EXERCISE DETAILS: In the data below, which lines hold "properties"? Copy every one.

(Stored records)
▬▬▬▬▬▬
Computed properties of AuInCo4Se8 (F-43m)

This crystal was derived from AuInCr4S8 (F-43m; itself made from CdCr2S4 by substitution) by replacing S by Se, then replacing Cr by Co.

The geometry is from PBEsol (our DFT code, 420 eV cutoff) under symmetry constraints. Single-point runs followed with r2SCAN (our DFT code). Values from the machine-learned potential MACE-MPA-0 follow a separate relaxation.

Computing times, on virtual CPUs of a shared Intel Xeon (Granite Rapids) server
Method | k-points | One run
PBEsol (our DFT code) | 5×5×5 | 3.1 min on 1 CPU
r2SCAN (our DFT code) | 5×5×5 | 2 min on 1 CPU
MACE-MPA-0 | n/a | under 1 s on 1 CPU
One run is the wall time to compute the 14-atom cell from scratch, at fixed geometry with those k-points, plus any analysis of its bands, orbitals and charges, which differs between methods.

The properties listed below are for a state with no moment on Co.

The crystal is cubic (F-43m). Its primitive cell in POSCAR format:
AuInCo4Se8
1.0
0 5.1055 5.1055
5.1055 0 5.1055
5.1055 5.1055 0
Se Co In Au
8 4 1 1
Direct
0.645 0.0651 0.645
0.1063 0.1063 0.6812
0.1063 0.1063 0.1063
0.6812 0.1063 0.1063
0.645 0.645 0.645
0.0651 0.645 0.645
0.1063 0.6812 0.1063
0.645 0.645 0.0651
0.8773 0.8773 0.8773
0.368 0.8773 0.8773
0.8773 0.8773 0.368
0.8773 0.368 0.8773
0.5 0.5 0.5
0.25 0.25 0.25

Band gap (eV): PBEsol gives 0.00, r2SCAN gives 0.32
Formation energy (eV/atom): PBEsol gives −0.321, MACE-MPA-0 gives −0.310
Volume per atom (Å³): PBEsol gives 19.01, MACE-MPA-0 gives 20.09
Bulk modulus (GPa): MACE-MPA-0 gives 80
Harmonic-mean electron mass (m_e): r2SCAN gives 0.449
Harmonic-mean hole mass (m_e): r2SCAN gives 0.49

It has no band gap in PBEsol. Local-orbital PBEsol in the program SIESTA disagrees on the formation energy, giving −0.170 eV/atom.

At 0 K, MACE-MPA-0 finds no imaginary vibration at the zone centre.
Monoclinic SnPbBiSbO4Cl2 from first principles

This crystal was derived from PbSbO2Cl (Cmcm) by replacing 50% of the Pb by Sn in an ordered pattern, then making a 2 + 2 superlattice of Sb and Bi (100) planes (on the ordered crystal's own axes).

How was it computed?
Structure relaxed by r2SCAN in the program VASP. Also run on that structure: the hybrid PBE0@PBE (GPAW). Relaxed separately: PBEsol (VASP).

Computing times, on virtual CPUs of a shared Intel Xeon server
Method | k-points | One run
r2SCAN (VASP) | 4×4×2 | not given
PBEsol (VASP) | 4×4×2 | not given
LAK (VASP) | 4×4×2 | not given
PBE0@PBE (GPAW) | 3×3×1 | 4.6 min on 8 CPUs
One run is the wall time to compute the 20-atom cell from scratch, at fixed geometry with those k-points, plus any analysis of its bands, orbitals and charges, which differs between methods.

Spin-orbit coupling is left out of the properties listed below, though the crystal holds Bi, Pb and Sb.

What does the calculation predict?
Property | r2SCAN | PBE0@PBE | PBEsol
Band gap (eV) | 2.04 | 3.24 | 1.44
Formation energy (eV/atom) | −1.427 | n/a | −1.353
Volume per atom (Å³) | 19.04 | n/a | 18.36
Harmonic-mean electron mass (m_e) | 0.391 | n/a | 0.336

In r2SCAN the gap is indirect; the valence edge is mainly O p, Sn s and Cl p.

What is known of its stability?
At 0 K, the machine-learned potential MACE-MPA-0 finds no imaginary vibration in a supercell of 80 atoms.

Where are the atoms?
Monoclinic, Cm (No. 8), with a = 12.484 Å, b = 5.552 Å, c = 10.986 Å, β = 90.1°
O 4b (0.4938, 0.264, 0.7532), 4b (0.0084, 0.236, 0.2429), 4b (0.0005, 0.242, 0.5026), 4b (0.0009, 0.230, 0.0010)
Cl 2a (0.7645, 0, 0.8686), 2a (0.7493, 0, 0.3799), 2a (0.2712, 0, 0.6201), 2a (0.2580, 0, 0.1303)
Bi 2a (0.8987, 0, 0.6233), 2a (0.0944, 0, 0.3801)
Sb 2a (0.9237, 0, 0.1268), 2a (0.0731, 0, 0.8710)
Sn 2a (0.5889, 0, 0.6302), 2a (0.6052, 0, 0.1200)
Pb 2a (0.3734, 0, 0.8817), 2a (0.3924, 0, 0.3687)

Computed properties of YCuPb5 (P4/mmm)

This crystal was derived from YCuIn5 (P4/mmm) by replacing In by Ga, then replacing Ga by Pb.

How was it computed?
Our DFT code relaxed the cell in r2SCAN, with our DFT code's soft PAW datasets, plane waves to 500 eV, Gaussian smearing of 0.1 eV. A copy was also relaxed with PBEsol (our DFT code), r2SCAN+rVV10+SOC (our DFT code) and the machine-learned potential PET-OMat-S.

Computing times, on virtual CPUs of a shared AMD EPYC server
Method | k-points | One run
r2SCAN (our DFT code) | 8×8×5 | 56 s on 1 CPU
r2SCAN (VASP) | 8×8×5 | not given
PBEsol (our DFT code) | 8×8×5 | 39 s on 1 CPU
r2SCAN+rVV10+SOC (our DFT code) | 8×8×5 | 67 s on 2 CPUs
r2SCAN-L (VASP) | 8×8×5 | not given
HSE06 (our DFT code) | 7×7×4 | 64 s on 6 CPUs
PET-OMat-S | n/a | under 1 s on 1 CPU
One run is the wall time to compute the 7-atom cell from scratch, at fixed geometry with those k-points, plus any analysis of its bands, orbitals and charges, which differs between methods.

The density of states is a broadened average over interpolated bands, and can be 20% or more from the value at the Fermi level itself.

What does the calculation predict?
Property | Method and value
Formation energy (eV/atom) | r2SCAN gives −0.104, PBEsol gives −0.078, r2SCAN+rVV10+SOC gives −0.112, PET-OMat-S gives −0.061
Volume per atom (Å³) | r2SCAN gives 27.46, PBEsol gives 26.64, r2SCAN+rVV10+SOC gives 26.80, PET-OMat-S gives 28.17
Bulk modulus (GPa) | PET-OMat-S gives 46
Density of states at E_F (states/eV per atom) | r2SCAN gives 0.46, PBEsol gives 0.47, r2SCAN+rVV10+SOC gives 0.44
Highest phonon at Γ (cm⁻¹) | r2SCAN gives 116, PBEsol gives 122, PET-OMat-S gives 108

It has no band gap in r2SCAN, and the states at the Fermi level are mainly Pb p and Y d. It has none in HSE06 either.

What is known of its stability?
At 0 K, r2SCAN finds no imaginary vibration at the zone centre, though the hybrid HSE06 in our DFT code finds almost no stiffness against one strain.

Where are the atoms?
Tetragonal, P4/mmm (No. 123), with a = 4.761 Å, c = 8.480 Å
Cu 1b (0, 0, 1/2)
Y 1a (0, 0, 0)
Pb 1c (1/2, 1/2, 0), 4i (0, 1/2, 0.302)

Crystal record: Al3Ga3SbBi5 (Pmm2)

Al3Ga3SbBi5 was modelled from Ga6SbBi5 (Pmm2; itself made from GaBi by substitution) by replacing 50% of the Ga by Al in an ordered pattern.

How was it computed?
We optimised the atoms and lattice with plane-wave r2SCAN in VASP, keeping the symmetry. For comparison we relaxed it with PBEsol (VASP) and the machine-learned potential PET-OMAD-S.

Computing times, on virtual CPUs of a shared Intel Xeon server
Method | k-points | One run
r2SCAN (VASP) | 7×2×5 | not given
r2SCAN (GPAW) | 7×2×5 | 8.5 min on 8 CPUs
PBEsol (VASP) | 7×2×5 | not given
SCAN (GPAW) | 7×2×5 | 11 min on 8 CPUs
HSE06 (VASP) | 4×1×3 | not given
PET-OMAD-S | n/a | under 1 s on 1 CPU
One run is the wall time to compute the 12-atom cell from scratch, at fixed geometry with those k-points, plus any analysis of its bands, orbitals and charges, which differs between methods.

Where are the atoms?
The crystal is orthorhombic (Pmm2). Its primitive cell in extended XYZ format, in Å:
12
Lattice="4.478 0 0 0 0 -13.4501 0 6.3052 0" pbc="T T T"
Ga 0 1.563 -6.725
Ga 0 1.56 -11.271
Ga 0 1.56 -2.179
Al 2.239 4.794 0
Al 2.239 4.716 -4.468
Al 2.239 4.716 -8.982
Sb 0 0.003 0
Bi 0 0.004 -4.455
Bi 2.239 3.15 -6.725
Bi 0 0.004 -8.995
Bi 2.239 3.152 -11.241
Bi 2.239 3.152 -2.209

What does the calculation predict?
Property | Method and value
Formation energy (eV/atom) | r2SCAN gives −0.042, PBEsol gives 0.056, PET-OMAD-S gives 0.056
Volume per atom (Å³) | r2SCAN gives 31.65, PBEsol gives 31.38, PET-OMAD-S gives 31.35
Bulk modulus (GPa) | PET-OMAD-S gives 40

It has no band gap in r2SCAN.

What is known of its stability?
At 0 K, PET-OMAD-S finds no imaginary vibration in a supercell of 48 atoms. Its r2SCAN energy of mixing from Ga6SbBi5 and Al6SbBi5 in the Pmm2 structure is +5 meV/atom.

Magnetic moments of NaFeAs3O9 (P-6c2)

The starting structure is that of KMgP3O9 (P-6c2), with Mg replaced by Fe, K replaced by Na, and P replaced by As.

Method
VASP relaxed the atoms and the lattice in PBE+U, with PBE PAW potentials (O, Na_pv, Fe_pv, As), a 520 eV cutoff, Gaussian smearing of 0.05 eV, U = 5.3 eV on Fe d and 4×4×2 k-points along the computed cell's own vectors. r2SCAN was run once at that geometry, with no U, from the same starting spins. The spins are collinear and spin–orbit coupling is left out, so no moment has an orbital part. An atom's moment is the part within a sphere round it, so the atoms' moments needn't add up to the cell's. In a test, such moments on V to Ni lay typically 0.2 to 0.4 μB from measured ordered moments. In a test, a search of spin orders like the one below ended with antiparallel spins for three in four known antiferromagnets, and with parallel ones for seven in eight ferromagnets.

Computing times, on virtual CPUs of a shared server
Method | k-points | Work | Runs | Total CPU time
PBE+U (VASP) | 4×4×2 | 1 cell of 28 atoms, relaxed | 6 | 2.2 h
r2SCAN (VASP) | 4×4×2 | 1 cell of 28 atoms, fixed geometry | 1 | 46 min
A total includes any relaxation, mostly from another method's geometry, and further runs for band edges, spin states, other properties or references, whose cells and meshes can differ.

The PBE+U formation energy is against the pure elements, each relaxed by the same method but with no U on Fe. It includes the fitted corrections of Wang et al. (2021) that the Materials Project uses: −0.687 eV for each O and −2.256 eV for each Fe. In a test on known compounds, such values lay typically 0.05 eV per atom from measured enthalpies, and over 0.18 in one case of ten. It doesn't show whether the crystal is stable against other compounds.

Results
Property | Method and value
Net spin moment of the 28-atom cell | PBE+U gives 0.00 μB, r2SCAN gives 0.00 μB
Formation energy | PBE+U gives −1.714 eV/atom
Volume | PBE+U gives 15.29 Å³ per atom

In PBE+U the state given has antiparallel spins that cancel, and a gap at the computed k-points. Its spins started with sizes of 5 μB on Fe. The crystal was first relaxed from a start with parallel spins, and one other pattern of signs was then tried at that geometry. That lay 4 meV per atom of Fe below the first state, so it was relaxed in its turn and is the one given. The first had parallel spins, with a net moment of 8.00 μB for this cell. So small a difference leaves the true order open. The relaxation kept the symmetry of the atoms and their starting spins. Any distortions of under 0.02 Å were then averaged out.

Structure
The crystal is hexagonal (P-6c2). Its 28-atom cell in fractional coordinates:
a, b, c = 6.926, 6.926, 10.307 Å; α, β, γ = 90°, 90°, 120°
O 0.3848 0.3029 0.6087
O 0.6971 0.6152 0.3913
O 0.6971 0.0818 0.6087
O 0.9182 0.6152 0.6087
O 0.6971 0.0818 0.8913
O 0.9182 0.6152 0.8913
O 0.3848 0.3029 0.8913
O 0.9182 0.3029 0.1087
O 0.3848 0.0818 0.1087
O 0.3848 0.0818 0.3913
O 0.5893 0.8827 0.25
O 0.2934 0.4107 0.25
O 0.1173 0.7066 0.25
O 0.1173 0.4107 0.75
O 0.2934 0.8827 0.75
O 0.5893 0.7066 0.75
O 0.6971 0.6152 0.1087
O 0.9182 0.3029 0.3913
Na 0 0 0.5
Na 0 0 0
Fe 0.6667 0.3333 0.5
Fe 0.6667 0.3333 0
As 0.3792 0.42 0.75
As 0.3792 0.9591 0.25
As 0.0409 0.42 0.25
As 0.58 0.6208 0.25
As 0.58 0.9591 0.75
As 0.0409 0.6208 0.75

Spin moments in μB, in the same order of atoms:
PBE+U: 0.01 0.01 0.01 0.01 −0.01 −0.01 −0.01 −0.01 −0.01 0.01 0.00 0.00 0.00 0.00 0.00 0.00 −0.01 0.01 0.00 0.00 3.76 −3.76 0.00 0.00 0.00 0.00 0.00 0.00
r2SCAN: 0.02 0.02 0.02 0.02 −0.02 −0.02 −0.02 −0.02 −0.02 0.02 0.00 0.00 0.00 0.00 0.00 0.00 −0.02 0.02 0.00 0.00 3.71 −3.71 0.00 0.00 0.00 0.00 0.00 0.00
Orthorhombic CsRb3Pb2Sb4 from first principles

This crystal was built from Cs2PtBi2 (Cmcm; itself a constructed crystal) by replacing 75% of the Cs by Rb in an ordered pattern, then replacing Bi by Sb, then replacing Pt by Pb.

How was it computed?
The geometry is from r2SCAN (VASP, 500 eV cutoff) under symmetry constraints. Single-point runs followed with SCAN (VASP). Values from PBEsol (VASP) and the machine-learned potential MACE-MPA-0 follow a separate relaxation.

Computing times, on virtual CPUs of a shared Intel Xeon server
Method | k-points | One run
r2SCAN (VASP) | 5×5×5 | not given
r2SCAN (GPAW) | 5×5×5 | 38 min on 8 CPUs
PBEsol (VASP) | 5×5×5 | not given
SCAN (VASP) | 5×5×5 | not given
TASK (VASP) | 5×5×5 | not given
MACE-MPA-0 | n/a | under 1 s on 1 CPU
One run is the wall time to compute the 10-atom cell from scratch, at fixed geometry with those k-points, plus any analysis of its bands, orbitals and charges, which differs between methods.

The cell's proportions changed by 45% as it relaxed. The density of states is a broadened average over interpolated bands, and can be 20% or more from the value at the Fermi level itself.

Where are the atoms?
Orthorhombic, Amm2 (No. 38), with a = 6.291 Å, b = 7.124 Å, c = 19.834 Å
Rb 2b (1/2, 0, 0.2156), 2a (0, 0, 0.7858), 2a (0, 0, 0.4253)
Cs 2b (1/2, 0, 0.5722)
Pb 4c (0.250, 0, 0.9989)
Sb 4e (1/2, 0.302, 0.3721), 4d (0, 0.196, 0.1295)

What is known of its stability?
At 0 K, MACE-MPA-0 finds a vibration that is very soft or unstable.

What does the calculation predict?
Method | Formation energy (eV/atom) | Volume per atom (Å³) | Density of states at E_F (states/eV per atom)
r2SCAN | −0.405 | 44.44 | 0.76
PBEsol | −0.276 | 41.70 | 0.73
MACE-MPA-0 | −0.259 | 45.81 | n/a
SCAN | n/a | n/a | 0.84

It has no band gap in r2SCAN, and the states at the Fermi level are mainly Sb p. With 7×7×6 k-points in place of 5×5×5, r2SCAN gives a density of states at E_F of 0.85 states/eV per atom.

V3PtS7Te (R3m)

This crystal was built from Sn3PtS7Te (R3m; itself made from SnS2 by substitution) by replacing Sn by V.

We optimised the atoms and lattice with plane-wave r2SCAN in VASP, keeping the symmetry. For comparison we relaxed it with PBEsol (VASP) and the machine-learned potential SevenNet-0.

Computing times, on virtual CPUs of a shared Intel Xeon server
Method | k-points | One run
r2SCAN (VASP) | 5×5×5 | not given
r2SCAN (GPAW) | 5×5×5 | 7.2 min on 8 CPUs
PBEsol (VASP) | 5×5×5 | not given
LAK (VASP) | 5×5×5 | not given
rMGGAC (VASP) | 5×5×5 | not given
HSE06 (VASP) | 3×3×3 | not given
SevenNet-0 | n/a | under 1 s on 1 CPU
PBEsol+DMFT (w2dynamics) | 6×6×6 | not given
One run is the wall time to compute the 12-atom cell from scratch, at fixed geometry with those k-points, plus any analysis of its bands, orbitals and charges, which differs between methods. DMFT's k-points and times are for primitive cells, which can have fewer atoms, and one run covers its bands and all the iterations of its loop.

r2SCAN tends to overstate a metal's moments. The formation energy's elemental references include the S8 molecule. Bulk V3PtS7Te was computed with parallel spins. At its relaxed geometry under PBEsol, one antiparallel start ends about 15 meV per magnetic atom higher, and no other order was tried. That test may not hold for r2SCAN, which finds much larger moments.

The crystal is trigonal (R3m). Its primitive cell in extended XYZ format, in Å:
12
Lattice="5.5341 2.0179 3.4951 5.5341 -4.0358 0 5.5341 2.0179 -3.4951" pbc="T T T"
S 7.693 -1.014 -1.755
S 7.693 2.027 0
S 10.505 0 0
S 7.693 -1.014 1.755
S 4.763 0.891 1.543
S 4.763 -1.782 0
S 4.763 0.891 -1.543
V 8.996 0.873 1.512
V 8.996 -1.746 0
V 8.996 0.873 -1.512
Te 1.84 0 0
Pt 6.312 0 0

Property | r2SCAN | PBEsol | SevenNet-0
Formation energy (eV/atom) | −0.769 | −0.682 | −0.697
Spin moment per atom (μB) | 0.27 | 0.20 | n/a
Volume per atom (Å³) | 19.52 | 17.99 | 19.44
Bulk modulus (GPa) | n/a | n/a | 41

It has no band gap in r2SCAN, and the states at the Fermi level are mainly V d. Dynamical mean-field theory (PBEsol+DMFT in w2dynamics; U = 4.9 eV and J = 0.64 eV on V d; a static U of 3 eV on S p and 2 eV on Te p) describes the paramagnet at 600 K. Such results depend on U and J, and some true Mott insulators stay metals. The paramagnet is a metal whose quasiparticles are damped, so its mass enhancement is rough. It has a mass enhancement of 1.9 and unscreened d moments of up to 0.9 μB.

At 0 K, SevenNet-0 finds no imaginary vibration at the zone centre.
▬▬▬▬▬▬
THE COMPLETED TASK:
Computed properties of AuInCo4Se8 (F-43m)
The properties listed below are for a state with no moment on Co.
Spin-orbit coupling is left out of the properties listed below, though the crystal holds Bi, Pb and Sb.
Computed properties of YCuPb5 (P4/mmm)
A total includes any relaxation, mostly from another method's geometry, and further runs for band edges, spin states, other properties or references, whose cells and meshes can differ.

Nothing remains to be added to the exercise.